Suppose $A$ is a set containing points $x$ and $y$. If they are distinct we can find an open set containing $x$ not containing $y$, hence we can find a basis element $B \in \mathcal{B}$ containing $x$ but not $y$. The sets $A\cap B$ and $A\cap B^c$ are both open in $A$ and disjoint, and their union is $A$, hence $A$ is disconnected.
Thus the space doesn't even need to be Hausdorff - the $T_1$ axiom is sufficient.
This is too long to be a comment and is currently only a partial answer.
Following the idea that the existence of an open, totally disconnected set should relate to the connectedness of the space, I read about ways a space can be connected. A locally connected space is one where every point in a open set has a connected, open neighborhood and felt most relevant. I wasn't able to show that being locally connected was a sufficient condition for the lack of an open, totally disconnected set.

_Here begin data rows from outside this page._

Relaxed structures from a DFT study of Cl substituting for Si at the coincidence interface of tetragonal MoSi2(110) with Ti-terminated TiN(111)

They can include metastable forms and reference structures, such as a clean host or a free molecule. Learned potentials proposed many of the starting structures, and made any amorphous part.

A slab (ClMo24N27Si47Ti36, net moment 5.3 μB), relaxed in r2SCAN with the first 30 atoms held:
135
Lattice="9.0347 0 0 4.4959 7.8367 0 0 0 33.79" pbc="T T F"
N 1.582 0.814 12.535
N 4.575 0.823 12.461
N 7.62 0.825 12.458
N 3.077 3.426 12.525
N 6.094 3.425 12.522
N 9.102 3.429 12.535
N 4.577 6.044 12.522
N 7.598 6.045 12.522
N 10.599 6.021 12.461
Ti 10.594 7.78 13.434
Ti 4.599 2.537 13.63
Ti 3.063 5.188 13.63
Ti 7.581 2.528 13.669
Ti 6.103 5.179 13.734
Ti 9.111 5.2 13.676
Ti 4.539 7.78 13.669
Ti 7.618 7.778 13.676
Ti 1.567 2.552 13.761
Si 3.794 1.313 15.881
Si 8.425 1.291 15.889
Si 6.064 2.585 15.906
Si 10.635 5.1 15.881
Si 3.833 6.436 15.906
Si 8.305 6.454 15.917
Mo 3.84 3.868 16.049
Mo 8.342 3.867 16.03
Mo 6.08 7.774 16.03
Mo 10.596 7.781 15.954
Si 1.594 2.567 16.229
Si 6.069 5.159 16.208
Ti 1.579 2.559 6.502
Ti 4.591 2.563 6.504
Ti 7.603 2.562 6.503
Ti 3.082 5.17 6.504
Ti 6.09 5.172 6.505
Ti 9.098 5.17 6.503
Ti 4.579 7.782 6.503
Ti 7.586 7.781 6.503
Ti 10.601 7.784 6.504
N 3.084 1.688 7.61
N 6.098 1.69 7.606
N 9.113 1.69 7.611
N 4.586 4.3 7.612
N 7.597 4.3 7.613
N 10.608 4.297 7.61
N 6.084 6.913 7.613
N 9.094 6.911 7.607
N 12.109 6.911 7.606
Ti 1.583 0.816 8.828
Ti 4.592 0.818 8.804
Ti 7.609 0.818 8.804
Ti 3.081 3.429 8.822
Ti 6.093 3.43 8.821
Ti 9.104 3.43 8.828
Ti 4.581 6.041 8.821
Ti 7.59 6.04 8.821
Ti 10.603 6.038 8.804
N 10.598 7.782 10.044
N 1.576 2.557 10.074
N 4.58 2.564 10.066
N 7.611 2.565 10.067
N 3.077 5.159 10.066
N 6.091 5.172 10.086
N 9.097 5.159 10.066
N 4.586 7.787 10.067
N 7.576 7.786 10.066
Ti 3.087 1.688 11.317
Ti 6.101 1.704 11.27
Ti 9.103 1.684 11.323
Ti 4.595 4.305 11.335
Ti 10.609 4.3 11.317
Ti 9.075 6.9 11.271
Ti 12.122 6.906 11.27
Ti 7.588 4.3 11.351
Ti 6.08 6.904 11.351
Si 2.711 0.594 18.237
Si 7.22 0.593 18.185
Mo 4.967 1.899 18.221
Si 7.223 3.209 18.237
Si 9.473 4.518 18.237
Mo 11.727 5.826 18.221
Si 4.952 7.13 18.237
Si 9.48 7.135 18.189
Mo 9.467 1.894 18.266
Si 2.725 3.222 18.307
Si 4.938 4.504 18.297
Mo 7.23 5.831 18.262
Si 8.355 1.25 20.523
Si 3.855 1.251 20.508
Si 1.559 2.546 20.53
Si 6.085 2.543 20.506
Mo 3.83 3.862 20.514
Mo 8.348 3.862 20.506
Si 6.099 5.176 20.521
Si 10.612 5.182 20.508
Si 3.809 6.474 20.505
Si 8.343 6.476 20.518
Mo 6.079 7.781 20.505
Mo 10.598 7.782 20.49
Si 2.705 0.595 22.772
Si 7.217 0.591 22.778
Mo 4.967 1.905 22.76
Mo 9.476 1.899 22.771
Si 2.711 3.213 22.784
Si 7.224 3.207 22.786
Si 4.951 4.51 22.778
Si 9.472 4.51 22.773
Mo 7.213 5.821 22.75
Mo 11.733 5.821 22.757
Si 4.951 7.13 22.781
Si 9.49 7.139 22.787
Mo 3.832 3.866 24.996
Mo 8.35 3.871 25.003
Si 6.095 5.172 25.032
Si 8.323 6.469 24.99
Mo 6.086 7.776 24.997
Mo 10.569 7.768 24.992
Si 8.341 1.239 25.111
Si 3.85 1.278 25.068
Si 1.549 2.54 25.051
Si 6.095 2.527 25.105
Si 10.628 5.165 25.065
Si 3.798 6.494 25.098
Si 2.672 0.568 27.248
Mo 9.482 1.896 27.208
Si 2.715 3.199 27.226
Si 5.003 4.522 27.235
Mo 7.239 5.837 27.154
Mo 11.773 5.751 27.236
Si 9.481 7.09 27.167
Mo 4.945 1.937 27.263
Si 7.261 3.255 27.314
Si 9.449 4.489 27.282
Si 4.999 7.122 27.304
Cl 5.724 0.26 29.109

A slab (ClMo24N27Si47Ti36, net moment 4.3 μB), relaxed in r2SCAN with the first 30 atoms held:
135
Lattice="9.0347 0 0 4.4959 7.8367 0 0 0 33.79" pbc="T T F"
N 1.582 0.814 12.535
N 4.575 0.823 12.461
N 7.62 0.825 12.458
N 3.077 3.426 12.525
N 6.094 3.425 12.522
N 9.102 3.429 12.535
N 4.577 6.044 12.522
N 7.598 6.045 12.522
N 10.599 6.021 12.461
Ti 10.594 7.78 13.434
Ti 4.599 2.537 13.63
Ti 3.063 5.188 13.63
Ti 7.581 2.528 13.669
Ti 6.103 5.179 13.734
Ti 9.111 5.2 13.676
Ti 4.539 7.78 13.669
Ti 7.618 7.778 13.676
Ti 1.567 2.552 13.761
Si 3.794 1.313 15.881
Si 8.425 1.291 15.889
Si 6.064 2.585 15.906
Si 10.635 5.1 15.881
Si 3.833 6.436 15.906
Si 8.305 6.454 15.917
Mo 3.84 3.868 16.049
Mo 8.342 3.867 16.03
Mo 6.08 7.774 16.03
Mo 10.596 7.781 15.954
Si 1.594 2.567 16.229
Si 6.069 5.159 16.208
Cl 7.61 0.819 4.717
Ti 1.604 2.574 6.509
Ti 4.566 2.578 6.51
Ti 7.602 2.578 6.506
Ti 3.083 5.14 6.51
Ti 6.084 5.168 6.508
Ti 9.104 5.166 6.508
Ti 4.592 7.772 6.506
Ti 7.585 7.788 6.508
Ti 10.587 7.777 6.508
N 3.084 1.686 7.623
N 6.098 1.69 7.588
N 9.113 1.689 7.592
N 4.588 4.301 7.626
N 7.597 4.32 7.617
N 10.606 4.299 7.623
N 6.101 6.902 7.617
N 9.076 6.901 7.611
N 12.109 6.911 7.588
Ti 1.579 0.815 8.826
Ti 4.597 0.816 8.803
Ti 7.609 0.819 8.799
Ti 3.081 3.429 8.836
Ti 6.097 3.427 8.819
Ti 9.101 3.426 8.826
Ti 4.58 6.046 8.819
Ti 7.59 6.04 8.822
Ti 10.604 6.043 8.803
N 10.6 7.783 10.042
N 1.574 2.555 10.078
N 4.583 2.563 10.069
N 7.611 2.563 10.065
N 3.077 5.162 10.069
N 6.091 5.172 10.087
N 9.097 5.159 10.067
N 4.584 7.788 10.066
N 7.576 7.785 10.067
Ti 3.087 1.687 11.316
Ti 6.101 1.704 11.269
Ti 9.103 1.684 11.322
Ti 4.595 4.306 11.335
Ti 10.608 4.3 11.316
Ti 9.075 6.901 11.272
Ti 12.122 6.906 11.269
Ti 7.588 4.3 11.351
Ti 6.08 6.905 11.351
Si 2.71 0.594 18.237
Si 7.219 0.593 18.185
Mo 4.967 1.898 18.221
Si 7.223 3.209 18.237
Si 9.472 4.518 18.237
Mo 11.727 5.826 18.22
Si 4.952 7.13 18.237
Si 9.479 7.134 18.188
Mo 9.466 1.894 18.266
Si 2.725 3.222 18.307
Si 4.938 4.504 18.298
Mo 7.229 5.831 18.262
Si 3.854 1.251 20.507
Si 8.355 1.25 20.521
Si 1.558 2.546 20.53
Si 6.083 2.543 20.505
Mo 3.83 3.862 20.514
Mo 8.348 3.862 20.505
Si 6.099 5.177 20.525
Si 10.612 5.182 20.507
Si 3.807 6.473 20.505
Si 8.341 6.475 20.52
Mo 6.078 7.782 20.505
Mo 10.596 7.781 20.49
Si 2.703 0.593 22.772
Si 7.215 0.59 22.769
Mo 4.961 1.911 22.757
Mo 9.475 1.899 22.772
Si 2.708 3.212 22.788
Si 7.223 3.209 22.783
Si 4.949 4.51 22.783
Si 9.469 4.512 22.772
Mo 7.211 5.82 22.751
Mo 11.736 5.814 22.757
Si 4.952 7.13 22.783
Si 9.485 7.138 22.788
Mo 3.828 3.861 25.015
Mo 8.348 3.87 24.999
Si 6.089 5.171 25.034
Si 8.336 6.472 25.027
Mo 6.085 7.777 24.999
Mo 10.57 7.766 24.967
Si 8.348 1.246 25.1
Si 3.856 1.262 25.061
Si 1.548 2.54 25.066
Si 6.098 2.519 25.088
Si 10.623 5.179 25.061
Si 3.793 6.499 25.088
Mo 4.967 1.928 27.232
Mo 9.47 1.896 27.223
Mo 7.232 5.833 27.157
Mo 11.753 5.811 27.232
Si 9.49 7.14 27.23
Si 2.698 0.563 27.263
Si 2.714 3.216 27.252
Si 7.234 3.267 27.298
Si 4.983 4.53 27.266
Si 9.44 4.522 27.263
Si 5.008 7.111 27.298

So, I ended up adding connected back as a requirement (and T1 ended up being helpful during the proof) which led to,
Let $(X,\tau)$ be a locally connected, connected, T1 space that is not the topology on a one point set. Then, $(X, \tau)$ is not weakly disconnected.
Proof:
The proof strategy will be to use proof by contrapositive. Let $(X, \tau)$ be a weakly disconnected space. Let $U$ be an open, non-empty totally disconnected set. Let $(U, \tau_{U})$ be the subspace topology of $U$. As $U$ is totally disconnected and non-empty, its connected components are singletons.

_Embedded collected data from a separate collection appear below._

Relaxed structures: Fm-3m Ag(110) on Cmc21 BaMgF4(010)

6 cells of Ag(110) on 3 of BaMgF4(010), with [1-11] along [10-1]; the film is strained by +0.6% and −0.2% in the plane and +0.0% along its normal. The learned potential PET-MAD placed the film on the substrate, for up to three pairs of terminations. DFT then relaxed up to 6 Å on each side of the interface, with the rest of the substrate held and the rest of the film rigid, and the same atoms of each slab alone.

The interface (Ag48Ba18F72Mg18), relaxed in r2SCAN+rVV10:
156
Lattice="4.1085 5.7646 0 -8.217 5.7646 0 0 0 46.08" pbc="T T F"
F -2.054 4.315 7.041
F 2.054 4.315 7.041
F -2.054 10.079 7.041
F -6.163 7.196 7.417
F -2.054 7.196 7.417
F 2.054 7.196 7.417
Ba -4.111 2.891 7.905
Ba -0.003 2.891 7.905
Ba -4.111 8.656 7.905
Mg -6.162 5.606 8.482
Mg -2.054 5.606 8.482
Mg 2.055 5.606 8.482
F -4.109 5.572 8.653
F 0 5.572 8.653
F -4.109 11.337 8.653
F -2.055 3.886 9.563
F 2.054 3.886 9.563
F -2.055 9.651 9.563
F -6.163 6.726 10.114
F -2.054 6.726 10.114
F 2.054 6.726 10.114
F 0.001 2.664 10.943
F -4.108 8.429 10.943
F 0.001 8.429 10.943
Mg -2.053 2.69 11.086
Mg -6.161 8.455 11.086
Mg -2.053 8.455 11.086
Ba -4.109 5.752 11.914
Ba 0 5.752 11.914
Ba -4.109 11.516 11.914
F -2.054 4.199 12.272
F 2.054 4.199 12.272
F -2.054 9.963 12.272
F -2.054 1.515 12.641
F -6.163 7.279 12.641
F -2.054 7.279 12.641
F -4.108 4.397 14.162
F 0 4.397 14.162
F -4.109 10.162 14.162
F 0 1.317 14.531
F -4.108 7.081 14.531
F 0 7.081 14.531
Ba -2.054 2.869 14.889
Ba -6.163 8.634 14.889
Ba -2.054 8.634 14.889
Mg -4.109 5.569 15.716
Mg 0 5.569 15.716
Mg -4.109 11.334 15.716
F -6.163 5.54 15.84
F -2.054 5.54 15.84
F 2.054 5.54 15.84
F -4.109 3.819 16.645
F 0 3.819 16.645
F -4.109 9.584 16.645
F 0 0.937 17.28
F -4.108 6.702 17.28
F 0 6.702 17.28
F -2.054 2.657 18.086
F -6.163 8.422 18.086
F -2.054 8.422 18.086
Mg 0 2.687 18.21
Mg -4.108 8.452 18.21
Mg 0 8.452 18.21
Ba -6.163 5.752 19.036
Ba -2.054 5.752 19.036
Ba 2.054 5.752 19.036
F -4.108 4.199 19.395
F 0 4.199 19.395
F -4.108 9.963 19.395
F 0 1.515 19.763
F -4.108 7.279 19.763
F 0 7.279 19.763
F -6.163 4.397 21.285
F -2.054 4.397 21.285
F 2.054 4.397 21.285
F -6.163 7.081 21.653
F -2.054 7.081 21.653
F 2.054 7.081 21.653
Ba -0.003 2.864 22.028
Ba -4.106 8.626 22.02
Ba 0.001 8.628 22.03
Mg -6.146 5.574 22.84
Mg -2.07 5.571 22.842
Mg 2.053 5.572 22.83
F -4.109 5.532 22.951
F -0.005 5.55 22.989
F -4.102 11.32 22.986
F -2.044 3.833 23.797
F 2.072 3.838 23.799
F -2.081 9.605 23.808
F -6.123 6.752 24.385
F -2.095 6.756 24.383
F 2.056 6.752 24.359
F -0.004 2.668 25.217
F 0.008 8.429 25.221
F -4.112 8.478 25.329
Mg -2.048 2.7 25.415
Mg -6.19 8.472 25.414
Mg -2.032 8.479 25.416
Ba -0.004 5.754 26.003
Ba -4.114 11.44 25.978
Ba -4.096 5.811 26.189
F -2.069 4.278 26.5
F 2.029 4.285 26.485
F -2.018 10.045 26.524
F -6.238 7.21 26.894
F 2.081 7.17 26.867
F -2.001 7.251 26.906
Ag -1.598 9.072 29.108
Ag -2.946 4.223 29.218
Ag 2.46 6.232 29.218
Ag -7.108 7.213 29.226
Ag -4.351 8.169 29.226
Ag -0.246 5.212 29.337
Ag -5.016 5.703 30.478
Ag -2.323 6.687 30.531
Ag -3.659 10.557 30.499
Ag -0.917 2.819 30.621
Ag 1.83 3.821 30.584
Ag 0.406 7.65 30.585
Ag -7.067 7.146 32.047
Ag -4.351 8.121 32.046
Ag -1.631 9.102 32.006
Ag -2.98 4.286 32.056
Ag -0.251 5.25 32.112
Ag 2.494 6.202 32.063
Ag -0.922 2.831 33.492
Ag 1.817 3.792 33.48
Ag -5.033 5.715 33.458
Ag -2.306 6.699 33.466
Ag 0.431 7.662 33.479
Ag -3.665 10.521 33.461
Ag -2.983 4.281 34.942
Ag -0.244 5.242 34.942
Ag 2.495 6.203 34.942
Ag -7.091 7.164 34.942
Ag -4.352 8.124 34.942
Ag -1.613 9.085 34.942
Ag -0.924 2.842 36.363
Ag 1.815 3.803 36.363
Ag -5.033 5.724 36.363
Ag -2.294 6.685 36.363
Ag 0.445 7.646 36.363
Ag -3.663 10.528 36.363
Ag -2.981 4.283 37.862
Ag -0.242 5.244 37.862
Ag 2.497 6.204 37.862
Ag -7.089 7.165 37.862
Ag -4.35 8.126 37.862
Ag -1.611 9.087 37.862
Ag -0.929 2.842 39.181
Ag 1.81 3.802 39.181
Ag -5.037 5.724 39.181
Ag -2.298 6.685 39.181
Ag 0.441 7.645 39.181
Ag -3.668 10.528 39.181

The strained slab of Fm-3m Ag(110) alone (Ag48), relaxed in r2SCAN+rVV10:
48
Lattice="4.1085 5.7646 0 -8.217 5.7646 0 0 0 23.04" pbc="T T F"
Ag -2.983 4.267 6.56
Ag -0.244 5.232 6.556
Ag 2.494 6.199 6.56
Ag -7.094 7.162 6.559
Ag -4.354 8.117 6.559
Ag -1.614 9.071 6.561
Ag -0.927 2.834 7.883
Ag 1.812 3.795 7.879
Ag -5.039 5.713 7.877
Ag -2.299 6.668 7.877
Ag 0.441 7.631 7.881
Ag -3.666 10.52 7.878
Ag -2.982 4.272 9.381
Ag -0.242 5.233 9.379
Ag 2.499 6.192 9.382
Ag -7.087 7.152 9.381
Ag -4.35 8.114 9.379
Ag -1.611 9.076 9.382
Ag -0.928 2.829 10.797
Ag 1.81 3.788 10.796
Ag -5.036 5.712 10.798
Ag -2.297 6.673 10.797
Ag 0.442 7.633 10.798
Ag -3.667 10.514 10.798
Ag -2.983 4.269 12.245
Ag -0.244 5.23 12.245
Ag 2.494 6.191 12.245
Ag -7.092 7.152 12.245
Ag -4.353 8.113 12.245
Ag -1.614 9.073 12.245
Ag -0.925 2.83 13.667
Ag 1.814 3.791 13.667
Ag -5.034 5.712 13.667
Ag -2.295 6.673 13.667
Ag 0.444 7.634 13.667
Ag -3.664 10.516 13.667
Ag -2.982 4.271 15.166
Ag -0.243 5.232 15.166
Ag 2.496 6.192 15.166
Ag -7.09 7.153 15.166
Ag -4.351 8.114 15.166
Ag -1.612 9.075 15.166
Ag -0.93 2.83 16.484
Ag 1.809 3.79 16.484
Ag -5.038 5.712 16.484
Ag -2.299 6.673 16.484
Ag 0.44 7.633 16.484
Ag -3.669 10.516 16.484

Here, we'll split the proof into two cases. Either all of its connected components are open or they there exists a connected component that is not open.
If there exists a connected component that is not open then its connected components are not all open which means it is not locally connected. As locally connected is hereditary for open subspaces, $(X,\tau)$, can not be locally connected.
If there exists a connected component that is open, call that component $A$. As $U$ is totally disconnected, $A$ must be a singleton. Since $U$ is open, any open set in $U$ is also open in $X$. This means $A$ is an open singleton in $X$. As $X$ is a T1 space, singletons are closed making $A$ a clopen set. Since $X$ is not a one point set, $A$ is non-trivial clopen set. This means $(X,\tau)$ is not connected.
In either case, $(X, \tau)$ can not have the three properties of being locally connected, connected, and T1. This completes the proof.
The issue is I'm not sure if those three properties are a necessary condition, so I still lack a nice way of describing all spaces that lack an open, totally disconnected set. While my current proof strategy uses the fact the space is T1, I'm skeptical that there isn't an alternate way to drop that condition.
Best Answer
Let $(X, \tau) $ be totally disconnected topological space and $|X|<\infty$.
Since $X$ is totally disconnected, all components are singleton and components are closed implies every finite subsets of $X$ are closed.
Since $X$ is finite, every subsets of $X$ are closed implies $X$ is a discrete space.
Conclusion: A totally disconnected topological space where the underlying set is finite must be discrete.
Note: A finite $T_1$ space is always discrete.